The comments, made by Tillerson to the Senate Committee on Foreign Relations, came as Trump is widely expected to unveil his Cuba policy in a speech in Miami on Friday.

Tillerson described the increased business ties between the former Cold War foes that have resulted from the detente as the sunny side of the current U.S.-Cuba relationship.

"There is the dark side though, which is that Cuba has failed to improve its human rights record," Tillerson said. "Political opponents continue to be in prison. Dissidents continue to be jailed."

Cuba, he said, "absolutely must begin to address its human rights challenges," if the U.S. is going to sustain that sunny side of the relationship.

Tillerson added that under the existing U.S. trade embargo on Cuba, it is illegal to provide financial support to the government.
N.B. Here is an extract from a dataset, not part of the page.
[-2.254, 5.345, 16.274], [-4.902, 7.314, 16.251], [-7.563, 9.368, 16.326], [-4.502, 10.671, 16.277], [-8.578, -5.606, 14.721], [-5.377, -4.35, 14.722], [-8.096, -2.319, 14.727], [-10.692, -0.237, 14.719], [-5.004, -1.107, 14.708], [-7.748, 0.995, 14.72], [-10.286, 2.928, 14.719], [-1.894, 0.297, 14.72], [-4.596, 2.317, 14.716], [-7.238, 4.288, 14.726], [-9.84, 6.361, 14.707], [-8.984, -8.948, 14.717], [-1.518, 3.552, 14.727], [-4.16, 5.511, 14.721], [-6.845, 7.654, 14.722], [-11.125, -3.629, 14.716], [-3.819, 8.9, 14.709], [-6.435, 10.845, 14.722], [-13.392, 1.722, 14.727], [-9.677, -7.16, 13.17], [-6.638, -5.854, 13.182], [-9.246, -3.834, 13.151], [-11.92, -1.824, 13.202], [-6.203, -2.589, 13.168], [-8.821, -0.562, 13.158], [-11.506, 1.472, 13.158], [-3.082, -1.262, 13.184], [-5.76, 0.727, 13.202], [-8.4, 2.779, 13.159], [-11.049, 4.785, 13.203], [-0.027, -0.012, 13.152], [-2.695, 2.025, 13.171], [-5.354, 4.046, 13.15], [-7.957, 6.058, 13.167], [-2.26, 5.337, 13.173], [-4.91, 7.316, 13.183], [-7.562, 9.368, 13.131], [-4.499, 10.682, 13.167], [-10.388, -5.385, 10.188], [-7.314, -4.1, 10.188], [-9.964, -2.081, 10.188], [-12.614, -0.061, 10.188], [-6.89, -0.796, 10.188], [-9.54, 1.224, 10.188], [-12.19, 3.243, 10.188], [-3.816, 0.49, 10.188], [-6.466, 2.509, 10.188], [-9.116, 4.528, 10.188], [-7.738, -7.405, 10.188], [-0.742, 1.775, 10.188], [-3.392, 3.794, 10.188], [-6.042, 5.814, 10.188], [-8.692, 7.833, 10.188], [-2.968, 7.099, 10.188], [-5.618, 9.118, 10.188], [-4.24, -2.815, 10.188], [-5.194, 12.423, 10.188], [-8.48, -5.63, 8.641], [-5.406, -4.345, 8.641], [-8.056, -2.326, 8.641], [-10.706, -0.306, 8.641], [-4.982, -1.04, 8.641], [-7.632, 0.979, 8.641], [-10.282, 2.999, 8.641], [-1.908, 0.245, 8.641], [-4.558, 2.264, 8.641], [-7.208, 4.284, 8.641], [-9.858, 6.303, 8.641], [-8.904, -8.935, 8.641], [-1.484, 3.549, 8.641], [-4.134, 5.569, 8.641], [-6.784, 7.588, 8.641], [-11.13, -3.611, 8.641], [-3.71, 8.874, 8.641], [-6.36, 10.893, 8.641], [-13.355, 1.714, 8.641], [-10.388, -5.385, 7.086], [-7.314, -4.1, 7.086], [-9.964, -2.081, 7.086], [-12.614, -0.061, 7.086], [-6.89, -0.796, 7.086], [-9.54, 1.224, 7.086], [-12.19, 3.243, 7.086], [-3.816, 0.49, 7.086], [-6.466, 2.509, 7.086], [-9.116, 4.528, 7.086], [-7.738, -7.405, 7.086], [-0.742, 1.775, 7.086], [-3.392, 3.794, 7.086], [-6.042, 5.814, 7.086], [-8.692, 7.833, 7.086], [-2.968, 7.099, 7.086], [-5.618, 9.118, 7.086], [-4.24, -2.815, 7.086], [-5.194, 12.423, 7.086]]}}], "notes_on_the_results": {"notes": ["the contact's top layer has distorted, by up to 0.08 Å, as in a charge density wave that fits this cell or by the sheet's pull, while the slab's bottom was held flat, so the barriers and the step in the vacuum level include any change that this makes in the contact", "the sheet is polar, so its ionisation energy and affinity are those of the side that faces the contact; on the free sheet's far side the vacuum level differs from that side's by −1.36 eV, in r²SCAN"]}, "run_times": ["starting structure from the learned potential PET-MAD (179 atoms): 71 s on 16 vCPUs (AMD EPYC).", "r²SCAN+rVV10 relaxation in our DFT code (179 atoms): 5,050 s on 60 vCPUs (AMD EPYC).", "r²SCAN+rVV10 single point in our DFT code (179 atoms): 235 s on 60 vCPUs (Intel Xeon).", "r²SCAN+rVV10 single points on the whole and its two parts in our DFT code (179 atoms): 393 s on 60 vCPUs (AMD EPYC)."]}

Business transactions in Cuba, even with private citizens, might violate that law, he said.

"Are we inadvertently or directly providing financial support to the regime? Our view is, we are," Tillerson said. "And the question is how do we want to deal with that? How do we bring that in compliance with longstanding statutory obligations?"

Tillerson didn't directly address issues related to the more liberal travel restrictions to Cuba that the Obama administration enacted.

Cuba policy experts, including John Kavulich, president of the U.S.-Cuba Trade and Economic Council, don't believe Trump will go so far as to put an end to the newly established commercial air service between the U.S. and Cuba.

But he thinks the administration is likely to more strictly enforce the existing rules that allow Americans to travel to Cuba under one of 12 legal exemptions. Trump could also take additional steps to clamp down on people-to-people exchanges, which is the exemption most commonly used by tourists, cruise lines and tour operators.